You need to login at least once and check “Keep me logged in” otherwise there will be no user profile set. If you are being prompted to login every time, the cookie saving the user info is likely being blocked. You can test this with Chrome in incognito mode and see that you are prompted to login every time.
You need to be aware that what you want to do is insecure, so I expect that you totally trust anyone connected to your network.
If you set up the trusted_networks auth provider. If the instance only has one user, you can use the allow_bypass_login option to login that user by default if that user access Home Assistant from a specific IP/network. If you have multiple users, you need to check the trusted_users option in the documentation to designate which users will automatically login depending on the IP/network. For example, if your Home Assistant instance has only one user, the next example will login that user automatically from any IP (0.0.0.0/0 represents all possible IP addresses in the IPv4 address space).
It’s normal that the first time you open the browser and connect to your HA you need to provide credentials.
If you don’t close the browser, your session stays active/you stay logged in to HA so no need anymore to fill in the user/pw.
Everybody here is missing the point. Sorry, maybe I was not clear.
What I want:
A dedicated 7-inch touch screen interface to the lights in the room
No need to use a keyboard/mouse because these a very hard to use on such a screen
The ability to set it up with a script.
Finding “long lived tokens” I thought I had what I need. I could have a script on the client that starts the browser in kiosk mode and passes the token to bypass the login screen, which as I say is useless in this context.
This means the client can be shut down and restarted, re made if corrupted, any number of times.
Most of this can be achieved using a keyboard temporarily to enter credentials and then “remember me” works. It is my current solution
But:
It is tacky. The login screen has no use in this scenario so even using it once offends me
To rebuild the system this fiddling needs to be repeated (it requires I use a magnifying glass)
Security? Sorry, it is no less secure than putting the credentials in the browser. That seems obvious to me
AFAIK it was never possible before to log in via long lived access tokens. The o ly way to bypass the login is by trusted networks as mentioned before.
I however would suggest to at least set the ip network in this setting to your subnet (e. g. 192.168.0.0/24) or better the IP of the kiosk with /32 instead of /24. That way you’re still forced to login with other devices or when in another network, which is especially helpful if you access from the internet as well.
On the other hand, I can also recommend a multimedia keyboard for when you rebuild such systems here and there. There is one from Logi that I tegrates a touchpad for mouse. This is way more secure than using trusted networks.
Long Lived Tokens are used as authentication to call Home Assistant APIs, not to login in Home Assistant. What is the problem of using trusted networks? If you feel safe to expose an auth token in a script in that device, there should not be an issue authorizing the IP of the device to bypass the login screen and login automatically (assuming that you manually assign that IP to the device in the DHCP resolution of your router).
It is not security that is tacky, it is using the login screen to enter data known at installation time, only on first run time, because I do not know how to enter it at installation that is tacky
Security wise IMO ir is no more secure to have the browser hold the credentials than a script.

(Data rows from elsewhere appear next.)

At the the study of adsorption in HSE06 (starting from r2SCAN's structures) level, a (10-2)-oriented surface of Ba3IrIn intermetallic (No. 14) shows an adsorption energy E_ads of O at the HSE06 level of -1.94 eV, an adsorption energy E_ads of C at the HSE06 level of 2.42 eV and a HSE06 adsorption energy of C relative to that of O of 4.357 eV.
According to the study of adsorption in HSE06 (starting from r2SCAN's structures), the Nb4SiC3 MAX phase(0001) surface has an adsorption energy E_ads of O at the HSE06 level of -1.813 eV.
According to the study of adsorption in HSE06 (starting from r2SCAN's structures), the A15 Nb3Te(110) surface has an adsorption energy E_ads of O at the HSE06 level of -2.166 eV.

TiMoAl4 (Imma) was studied in MACE-MPA-0 (machine-learned potential), where its E_form equals -0.31 eV per atom.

Calculated properties

LiAg3Cl4 (I-42m)
functional: PBEsol
effective mass of electrons: 0.35 m_e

KMn2AsTe in I4mm / r²SCAN+rVV10 / mass density 4.51 g cm⁻³ / energy above the convex hull of competing phases -7 meV atom⁻¹ / cohesive energy of the solid 3.43 eV atom⁻¹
Computed values

K5AuBi2 (space group R-3m) / DFT (PBEsol) (remark: doubtful) / harmonic mean of the directional hole effective masses 0.672 mₑ
SnHg3S4 (space group P-43m), +2% biaxial strain in the (001) plane / r²SCAN+SOC (remark: doubtful) / harmonic mean of the directional hole effective masses 1.096 mₑ
C5FeS5 (space group C2/c), at 2 GPa / rVV10 / harmonic mean of the directional hole effective masses 1.740 mₑ
AgGa2PSe2 (space group I-4m2) / DFT (PBEsol) (remark: doubtful: the gap is so narrow that the bands may be inverted) / harmonic mean of the directional hole effective masses 0.102 mₑ
Li4HF3 (space group Pm-3m), +1.5% uniaxial strain along [111], other dimensions held / HLE17 (remark: doubtful: the differences between the cells may be largely numerical noise or rounding) / harmonic mean of the directional hole effective masses 3.212 mₑ
CsLiTeBr4Cl2 (space group C2) / GLLB-SC (remark: doubtful) / harmonic mean of the directional hole effective masses 5.614 mₑ
SnMgSSe, freestanding sheet, +2.25% biaxial strain in its plane / WC / harmonic mean of the directional hole effective masses 1.233 mₑ / E_strain 10.23 meV/atom / average in-plane stress (tensile positive) 1.938 N/m
BaLaNO (space group Pca2_1) / AM05 / harmonic mean of the directional hole effective masses 1.620 mₑ
Sn5Ge3O8 (space group P4mm), -0.75% biaxial strain in the (001) plane / r²SCAN+rVV10 (remark: doubtful: the gap is so narrow that the bands may be inverted) / harmonic mean of the directional hole effective masses 2.506 mₑ
C9H7P3 (space group P-1), +2% biaxial strain in the (001) plane / r²SCAN+D3(BJ) / harmonic mean of the directional hole effective masses 2.137 mₑ / E_strain 0.435 meV/atom / avg. in-plane stress (+ = tension) 0.262 GPa
cubic CsPbBr3 (space group Pm-3m), -4.5% uniaxial strain along [001] / DFT (PBEsol) / harmonic mean of the directional hole effective masses 0.112 mₑ / E_strain 15.62 meV/atom / uniaxial normal stress (compression negative) -2.953 GPa; vs experiment: unstrained CsPbBr3 (Pnma): hole mass 0.26 m_e (angle-resolved photoelectron spectroscopy)
YScO3 (space group Pmn2_1) / DFT (r2SCAN) / harmonic mean of the directional hole effective masses 2.295 mₑ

HISS predicts that BaBi2Al2O7 [R32] has a calculated width of the largest electronic gap close to EF of 5.124 eV and a calculated E_LUMO − E_HOMO of 5.124 eV.
DFT (PBEsol) predicts that a neutral B interstitial in Mg5LaY2 [I4/mmm] (40-atom cell) has a mean density of states in a window of roughly ±0.4 eV centred on EF of 0.753 states/eV per atom.
r2SCAN meta-GGA gives a neutral N vacancy in Ba3SnN [P63/mmc] (30-atom cell, from the pure elements) a formation energy E_f of 0.26 eV.
r2SCAN meta-GGA gives a thin film exposing the (110) face of BiRu2Sc (~9 Å thick) an E_vac − EF of 3.99 eV.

Why not? If the client is compromised (it is pinned to the wall) access to the HA, using the profile for the client to use, is achieved.
That is precisely a security measure, so yes, you find that security measure tacky.
That also has a level of insecurity, but bypassing the login is more insecure because that user will be able to login even if you delete all the current tokens or even if you change their password.
Because you are opening a security hole in the Home Assistant instance, this is not about the device client but about your Home Assistant instance.
The token is (should be) tied to the same identity in HA as the password, and both are stored on the client . How is having a token stored in a client less secure than a login/password pair?
You keep saying "insecure " like a magic incantation. That does not make it so.
It looks like I could writte a bespoke script to use the API directly (I have moved on from this now, so I will not) how is that less secure than a bespoke script that sets off a web client?
Having credentials stored in a client, in whatever form, has the same issues no matter how those credentials are stored. That is the issue on the face of it, and there is nothing said here that changes that.
When you let the session open, you are not “storing” the password on the client (you are just letting the session open, no more)
When you let the session open, you cannot read the password locally in the device
When you let the session open, nobody can read the password remotely or steal it
Sessions can be killed remotely by the admin without accessing the device
Passwords can be changed remotely by the admin without accessing the device
None of the previous can be achieved with a token exposed in a local script.
I am telling you what is insecure because it is one of the fields in which I have certain expertise. It is not insecure because of magic, it is insecure because it is. But it is up to you to listen or not.
Both are insecure if they are stored locally. Secrets should be used in a hidden way, for example, on CI pipelines stored as env variables, not stored locally accesible by anyone with access to the device without the proper rights.
That is true, you should never store secrets in the clients, I don’t recommend that (and nobody has recommend that in this thread). It seems that you are confusing letting a session open (which is also insecure but much less insecure) than writing secrets in a file in a device (something that can be copied, stolen, distributed, and used later from another device even without you noticing it).